There were actually only a few things I didn’t like about this book, which when you are actively taking notes on a text, must be a pretty good sign! In fact, most of my distaste centred around the graphic and obscene sex scenes between members of the clergy. Although I could understand the function of those scenes, the crudeness really stood out next to the rest of Winterson’s eloquent and delicate prose. Again, this juxtaposition could very well have been intentional, and was of course successful, but in a text where the pleasure of reading the words and pondering the implications of them, this interruption seemed to have been given too much attention. 

There were also times where the ‘postmoderness’ of the text was a little overbearing and at the expense of unity and clarity in the text.  This seems like an obvious complaint about a post-modern text, and yet when compared with Oranges, Cherry lacked a balance between genre exploration and narrative storytelling. I found it harder to parse out what I thought Winterson might want me to get out of the text. 

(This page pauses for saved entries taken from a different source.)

A vacancy of Ge in zinc-blende SiGe [F-43m] (an ordered alloy, charge -2, spin 1, about D2d symmetry, nucleus: Si with 3 Ge at 2.43 to 2.50 Å, with the most spin, mean of 4 alike) was studied in r2SCAN on HSE06 geometries (remark: a lower, rearranged state exists; the state is in doubt; the isotropic part lacks core polarization), where its ²⁹Si isotropic hyperfine coupling constant equals -227 MHz and its silicon-29 dipolar hyperfine coupling constant (A∥ − A<sub>iso</sub>)/2 equals -8.90 MHz.
the reaction Mo((CH3)3CN)2(C2H5)Cl* + H* → Mo((CH3)3CN)2Cl* + C2H6* on Mo(110) was studied in RPBE//rev-vdW-DF2 (remark: this method puts whole depositions too far uphill; a bond is so stretched that an adsorbate may be little more than its pieces), where its reaction energy E<sub>rxn</sub>, non-interacting separate adsorbates equals 0.00 eV.
a free pair of neutral nitrogen and rhodium atoms (lowest electronic state found, relative to the separate atoms) was studied in scalar-relativistic Hartree-Fock (remark: not checked against measurements), where its potential energy of interaction with the atoms 0.45 Å apart equals 868.5 eV, its potential energy of interaction with the atoms 0.5 Å apart equals 646.7 eV, its potential energy of interaction with the atoms 0.6 Å apart equals 358.7 eV, its potential energy of interaction with the atoms 0.7 Å apart equals 194.9 eV, its potential energy of interaction with the atoms 0.8 Å apart equals 106.5 eV and its potential energy of interaction with the atoms 0.9 Å apart equals 58.93 eV.
dissociative ionization of gas-phase VO(OH)<sub>3</sub> by electron impact to give V(OH)<sub>3</sub>⁺ + O + 2e⁻ was studied in PBE0-D3(BJ)//ωB97X-D3(BJ) (remark: not checked against measurements), where its thermodynamic threshold (T = 0 K) equals 13.42 eV.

Calculated properties

Compound	Space group	Case	Theory	Remark	Result
gas-phase reaction Y(OEt)3 → Y(OH)(OEt)2 + C2H4	-	-	ωB97M(2)//PBE0-D3(BJ)	not checked against measurements	ΔH^‡(298 K), single step 279.0 kJ/mol
a-HfO2 (6.7 OH/nm²)	-	H2O adsorbed on a full inhibitor layer of ethanol (bound by EtOH + OH* → C2H5O* + H2O; 5.9 per nm²), surface cell area 1.19 nm², p = 10 Pa	transition-state theory on r²SCAN+rVV10	this method missed its lab check on layers' densities and losses; one patch of a glass that a learned potential made; the reference surface relaxed to a lower form	log10 of the equilibrium fractional coverage of the molecular (non-dissociated) precursor state at 250 °C, ignoring its reactions -2.0
MoO2Br adsorbed on Mo(321)	-	-	optB88-vdW//rev-vdW-DF2	the same calculation in rev-vdW-DF2 missed its lab check on binding energies; some starts fell apart, so it may be short-lived	ΔG_ads (harmonic approximation, 200 °C, 10 Pa) -5.26 eV; ΔG_ads (harmonic approximation, 300 °C, 10 Pa) -4.95 eV; ΔG_ads (harmonic approximation, 400 °C, 10 Pa) -4.65 eV
atomic S adsorbed on bare Ir(111)	-	coverage 0.98 per nm²	vdW-DF2	-	minimum S-Ir distance between adsorbate S and surface Ir 2.36 Å
amorphous In-Ga-Zn-O (In:Ga:Zn = 2:2:1)	-	O atom (bonded to 3 In and 1 Ga at 1.88 to 2.43 Å), pristine, quenched model 7	r²SCAN with semicore states	such values missed their lab check; a learned potential made the glass	oxygen-17 quadrupolar coupling C_Q -3.21 MHz
Pca2_1 ZrO2 (011) slab in vacuum (16 cation layers)	-	polar along c, both faces bare and identified by their as-cleaved polarity	r²SCAN+rVV10	not checked against measurements; the film left that phase as it relaxed, and what it became depends on the search	slab energy in excess of the bulk crystal divided by the total area of both surfaces 1.755 J/m2; ΔE vs. bulk monoclinic (P21/c) 293.7 meV per cation; vacuum level step across the film (positive-polarization side minus negative-polarization side) 0.00 eV
a-Al2O3 (7.2 OH/nm²)	-	Mo(CO)6 adsorbed on a full inhibitor layer of 1-octanethiol (bound by OctSH + OH* → C8H17S* + H2O; 4.5 per nm²), 1.11 nm² supercell	transition-state theory on optB88-vdW//r²SCAN+rVV10	not checked against measurements; one patch of a glass that a learned potential made; the slab has a lower form; with estimated vibrations	log10 of the molecular desorption rate constant in s⁻¹ at 150 °C 10.4; log10 of the molecular desorption rate constant in s⁻¹ at 250 °C 11.6; log10 of the molecular desorption rate constant in s⁻¹ at 350 °C 12.3
MoN(PF3) on Mo/N-terminated β-Mo2N(001)	-	-	rev-vdW-DF2	-	minimum Mo-Mo bond length between adsorbate and surface 2.42 Å; nearest surface N distance from adsorbate Mo 2.56 Å; nearest surface Mo distance from adsorbate F 2.48 Å; nearest surface Mo distance from adsorbate N 2.09 Å; intra-adsorbate Mo–P bond length 2.40 Å; r_max(F–P), adsorbate-internal bonds 1.65 Å
ZrSi	Cmcm	Zr on Si's site paired with one Si vacancy	RPBE	the same calculation in r2SCAN missed its lab check on diffusion in compounds	migration barrier along the a axis 3.74 eV; Ea for diffusion ∥ a, including the formation energy, stoichiometric material at 300 °C 9.13 eV; migration energy along the c axis 2.43 eV; defect formation energy plus migration barrier along the c axis, stoichiometric crystal at 300 °C 7.83 eV; migration energy along c, referenced to the lowest-energy metastable state on the migration path 0.99 eV
amorphous gallium zinc oxide with an atomic Ga:Zn ratio of 1:1	-	Zn atom (neighbours O at 1.98, 2.04 and 2.09 Å; H at 1.68 Å; nearest metal Zn at 2.98 Å; 1.6 Å from the defect) at an O vacancy holding one H (charge +1; as H on metal; the missing O was bonded to 2 Ga and 2 Zn; nearest metals Zn at 1.6 Å, Zn at 1.9 Å, Ga at 3.1 Å, Zn at 3.1 Å and Ga at 3.2 Å)	HSE06 on r²SCAN geometries	such values missed their lab check; a learned potential made the glass; includes a lasting rearrangement of the glass	⁶⁷Zn quadrupolar coupling constant C_Q 8.5 MHz; quadrupolar asymmetry parameter ηQ 0.25
H2Li2Pd	I4/mmm	at the r2SCAN equilibrium geometry	r²SCAN + SOC + Boltzmann transport with a constant mean free path	the same calculation in r2SCAN missed its lab check; so anisotropic that a polycrystal's value can lie far from the mean	ordinary low-field Hall coefficient RH for B ∥ a at 295 K (negative for electrons) -5.48 ×10⁻¹⁰ m³/C; ordinary Hall coefficient R0 in the low-field limit (T = 295 K, H ∥ c, negative for electrons) -7.04 ×10⁻¹⁰ m³/C; 295 K ordinary Hall coeff. (low field, avg. over directions, − for electrons, + for holes) -6.00 ×10⁻¹⁰ m³/C
B19 AuCd	-	orientation-averaged, single crystal, diffuse surface scattering (p = 0)	PBEsol + a Boltzmann size-effect model	not checked against measurements; its bulk resistivity comes from a calculation that missed its lab check	film resistivity ρ at t = 5 nm, T = 295 K 14.3 uOhm cm; film resistivity ρ at t = 10 nm, T = 295 K 10.3 uOhm cm; film resistivity ρ at t = 20 nm, T = 295 K 8.18 uOhm cm; film resistivity ρ at t = 50 nm, T = 295 K 6.83 uOhm cm
amorphous Si3N4 with 4.3 NH2 and 4.3 NH per nm²	-	(tert-butyl)phosphine adsorbed, 1.16 nm² cell, gas at 10 Pa	transition-state theory on r²SCAN+rVV10	not checked against measurements; one patch of a glass that a learned potential made; the slab has a lower form	log10 of the equilibrium fractional coverage of the molecular (non-dissociated) precursor state at 250 °C, ignoring its reactions -7.8
cubic diamond (C)	-	defect pair of a substitutional O dopant and a substitutional O dopant (O_C–O_C), minimum-energy configuration at every charge state	hybrid DFT (HSE06)	-	change in defect formation energy at -1.5% volumetric strain under hydrostatic deformation, charge state +1, Fermi level at the VBM 185 meV; change in defect formation energy at +1.5% volumetric strain under hydrostatic deformation, charge state +1, Fermi level at the VBM -185 meV; formation energy relative to the unstrained crystal at -2% biaxial strain in the (001) plane, most stable orientation, defect charge +1, Fermi energy at the valence band edge 269 meV; formation energy relative to the unstrained crystal at +2% biaxial strain in the (001) plane, most stable orientation, defect charge +1, Fermi energy at the valence band edge -348 meV; formation enthalpy change of the defect in charge state +1 with uniaxial loading along [110] to -1% strain, preferred orientation, Fermi energy at the valence-band edge -37 meV; formation enthalpy change of the defect in charge state +1 with uniaxial loading along [110] to +1% strain, preferred orientation, Fermi energy at the valence-band edge -109 meV
Te-I	-	Zn interstitial (Zn_i)	DD-RSH-CAM	-	Zn–Te nearest-neighbour bond length for charge +2 2.63 Å; Zn–Te nearest-neighbour bond length for charge 0 2.57 Å
H-free amorphous silicon oxycarbide (9% C) with one extra Zn atom	-	q = 0, average of the lowest-energy sites of the cells	PBEsol on r²SCAN geometries	not checked against measurements; the glass is a bond-switching model	E_sol vs. bulk Zn 1.17 eV; incorporation energy relative to an isolated Zn atom -0.41 eV
wurtzite AlN containing 8.33 at.% ytterbium relative to total cations	-	fully relaxed, one Al44Yb4N48 SQS, lowest unconstrained polarization switching pathway found for 48 f.u.	HSE06 on r²SCAN+rVV10 geometries	not checked against measurements	energy barrier for polarization reversal 71.5 meV per formula unit
gaseous SnMe3(SMe)	-	name: (methanethiolato)trimethyltin	binary-encounter-Bethe (BEB) theory on Hartree-Fock orbitals with an ωB97M-V threshold	not checked against measurements	total electron-impact ionization cross section Q_ion(70 eV) 19.6 Å²; total electron-impact ionization cross section Q_ion(100 eV) 18.6 Å²; total electron-impact ionization cross section Q_ion(200 eV) 14.2 Å²; total electron-impact ionization cross section Q_ion(500 eV) 8.08 Å²; total electron-impact ionization cross section Q_ion(1000 eV) 4.83 Å²
underdense amorphous InGaZnO4 of density 5.53 g/cm³	-	O atom (bonded to 2 Ga and 1 Zn; 2.66 Å from the defect) at an O vacancy (charge 0; the missing O was bonded to 2 Ga and 2 Zn; nearest metals Ga at 1.2 Å, Zn at 1.8 Å, Zn at 1.9 Å, Ga at 2.6 Å and Ga at 2.9 Å)	DFT (r2SCAN)	such values missed their lab check; a learned potential made the glass	oxygen-17 quadrupolar coupling C_Q 5.05 MHz; quadrupolar asymmetry parameter ηQ 0.41
Al(C2H5)F2 on the Al/Rh-terminated (110) surface of RhAl	-	-	detailed balance with unit sticking on rev-vdW-DF2	this method missed its lab check on binding energies	desorption rate constant at 200 °C, log10(k/s⁻¹) -1.8; desorption rate constant at 300 °C, log10(k/s⁻¹) 1.7; desorption rate constant at 400 °C, log10(k/s⁻¹) 4.0
α-cristobalite SiO2(101) surface with 2.4 OSi(CH3)3 and 2.4 OH groups per nm²	-	O atom (in C5H8O2; bonded to C, and to Si of the surface; accepting an H bond from O) of reacted acetylacetone (enol) (turned into C6H11O2 (with CH3 from the slab, on Si)), θ = 0.61 nm⁻²	HSE06 ΔSCF on r²SCAN+rVV10 geometries	its lab check passed, but had no case like this; one of several forms of this termination; other products may be lower	O 1s XPS peak position on a binding-energy scale zeroed at the adsorbate-free surface's vacuum level and calibrated with one measured line 536.57 eV; O 1s core-level shift with respect to the substrate line -0.66 eV
Si-N bond breaking by aqueous N(CH3)4⁺/OH⁻ etchant in the Si nitride model cluster Si(NHSiH3)3-NH2	-	associative reaction path, 1 M etchant as a preformed complex, 3 added explicit waters	ωB97M-V/SMD//B3LYP-D4	this method missed its lab check; the change with temperature is unreliable; ωB97M-V's Si-N barriers are far below those from measured etch rates	activation free energy at 80 °C (largest rise from the reactants or any earlier minimum) 61.2 kJ/mol; common logarithm of the transition-state theory (TST) rate per bond per second with 1 molar pre-associated etchant at 80 °C 3.8
gas-phase reaction TiCl4 + H2 → TiHCl3 + HCl	-	-	ωB97M(2)//PBE0-D3(BJ)	not checked against measurements	298 K reaction enthalpy 167.8 kJ/mol
H-terminated Si(001)-(2×1)	-	reaction AsH3(g) + H* → AsH2* + H2(g) (exchange with a surface group; the two bonds swap partners) at a surface Ge atom next to Si, 2.36 nm² surface cell	RPBE//r²SCAN+rVV10	not checked against measurements	activation energy from the adsorbed state 1.71 eV; energy of the transition state above the separated reactants 1.87 eV; reverse activation barrier measured from the adsorbed final state 2.13 eV; overall activation energy, largest rise from any state to a later one, with desorption included 1.87 eV
H-covered Si(001)-2×1 with rebonded SB steps	-	reaction H* + H* → H2(g) (recombinative desorption) at the two atoms of the upper terrace's last dimer (Si-H and Si-H), 4.73 nm² cell	HSE06-D3(BJ)//r²SCAN+rVV10 with a CCSD(T) cluster correction	r2SCAN+rVV10 missed its lab check on barriers; a bare dimer is flat rather than buckled in some state	activation energy Ea 2.81 eV; reverse activation barrier measured from the adsorbed final state 0.81 eV
amorphous In-Ga-Zn-O (In:Ga:Zn = 1:2:1)	-	In atom (bonded to 6 O; 3.78 Å from the defect) at an O vacancy holding one H (charge -1; as H on metal; the missing O was bonded to 3 In and 1 Ga; nearest metals Ga at 2.3 Å, In at 2.3 Å, In at 2.4 Å, In at 2.5 Å and Zn at 3.1 Å)	LAK on r²SCAN geometries	such values missed their lab check, which had only other elements; a learned potential made the glass; it may ionize in a larger cell; metals trap two of the electrons, and in HSE06 such forms are almost never as stable as charge +1; includes a lasting rearrangement of the glass; the sign means little, as η is near 1	¹¹⁵In C_Q 213 MHz
amorphous In-Ga-Zn-O (In:Ga:Zn = 3:2:1)	-	O atom (bonded to 2 In, 1 Ga and 1 Zn; 3.74 Å from the defect) at interstitial H (charge -1; as a hydroxyl; nearest metals Zn at 2.3 Å, In at 2.5 Å, Ga at 2.6 Å, In at 2.8 Å and In at 3.4 Å)	LAK on r²SCAN geometries	such values missed their lab check; a learned potential made the glass; it may ionize in a larger cell; metals trap two of the electrons, and in HSE06 such forms are almost never as stable as charge +1	oxygen-17 quadrupolar coupling C_Q -3.40 MHz
cluster of 5 W atoms on freestanding single-layer MoS2 with one S vacancy per 16 top-layer S sites	-	lowest-energy flat-lying configuration	r²SCAN+rVV10	the flat form isn't level	closest W···W contact within the cluster 2.27 Å; min. distance to a surface sulfur atom 2.27 Å; qB(cluster) 1.78 e; net Hirshfeld spin moment of the cluster 0.2 Bohr magnetons; adhesion energy of the cluster to the support, without cluster relaxation energy (positive = attractive) 8.87 eV
the gas-phase dissociative ionization e⁻ + Sn(NEtMe)4 → Sn(NEtMe)3 + NEtMe⁺ (rearranged) + 2 e⁻	-	-	B2GP-PLYP-D3(BJ)//ωB97X-D3(BJ)	not checked against measurements	thermodynamic threshold (T = 0 K) 7.60 eV
GaN	-	defect pair of a Ga monovacancy and F substituting for N (V_Ga–F_N), charge +1, spin 1, about Cs symmetry, nucleus: N with 3 Ga at 1.92 to 1.93 Å, with the most spin, mean of 2 alike	hybrid DFT (HSE06)	the ground state is unsure	¹⁴N isotropic hyperfine coupling constant 18.1 MHz; nitrogen-14 anisotropic hyperfine parameter (A∥ − a)/2 18.9 MHz; e²Qq/h (¹⁴N) 4.15 MHz; electric field gradient asymmetry parameter 0.05; atomic spin population (Voronoi partitioning) 0.834 electrons; Ns↑ − Ns↓ in the atom's PAW sphere 0.023 electrons
wz-Al0.75Sc0.25N with Zr and compensating vacancies on 12.5% and 4.17% of the cation lattice sites, respectively	-	zero stress, single Al28Sc12Zr6N48 SQS, monodomain state	DFT (r2SCAN)	the same calculation in r2SCAN+rVV10 missed its lab check	33 component of the piezoelectric strain tensor d 24.5 pm/V; 31 component of the piezoelectric strain tensor d -8.1 pm/V; 15 component of the piezoelectric strain tensor d -1.5 pm/V; film piezoelectric modulus d33,f under substrate clamping, along c 14.52 pm/V
CH3NC(CH3)NCH adsorbed on Cu(111)	-	-	r²SCAN+rVV10//rev-vdW-DF2	the same calculation in rev-vdW-DF2 missed its lab check	formation energy relative to CH4(g), NH3(g) and H2(g) 5.68 eV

Sometimes I would be reading and go “WTF?” is happening/what does this mean?! I would get taken out of experiencing the text by trying to analyse it only to get frustrated when my brain would start feeling mushy.

  • Get on these books next:

If you liked Cherry, and made it this far, you should definitely consider reading any other Jeanette Winterson, in particular Oranges Are Not the Only Fruit! Some other texts that came to my mind when I was reading Sexing the Cherry were Angela Carter’s The Bloody Chamber and the graphic novel Bitch Planet by Kelly Sue DeConnick and artist Valentine De Landro. Carter’s is a collection of feminist retellings of classic fairytales. It is very sensual, erotic, and dark. Bitch Planet is a satire of exploitation genres, and includes a wealth of diverse feminist and queer representations.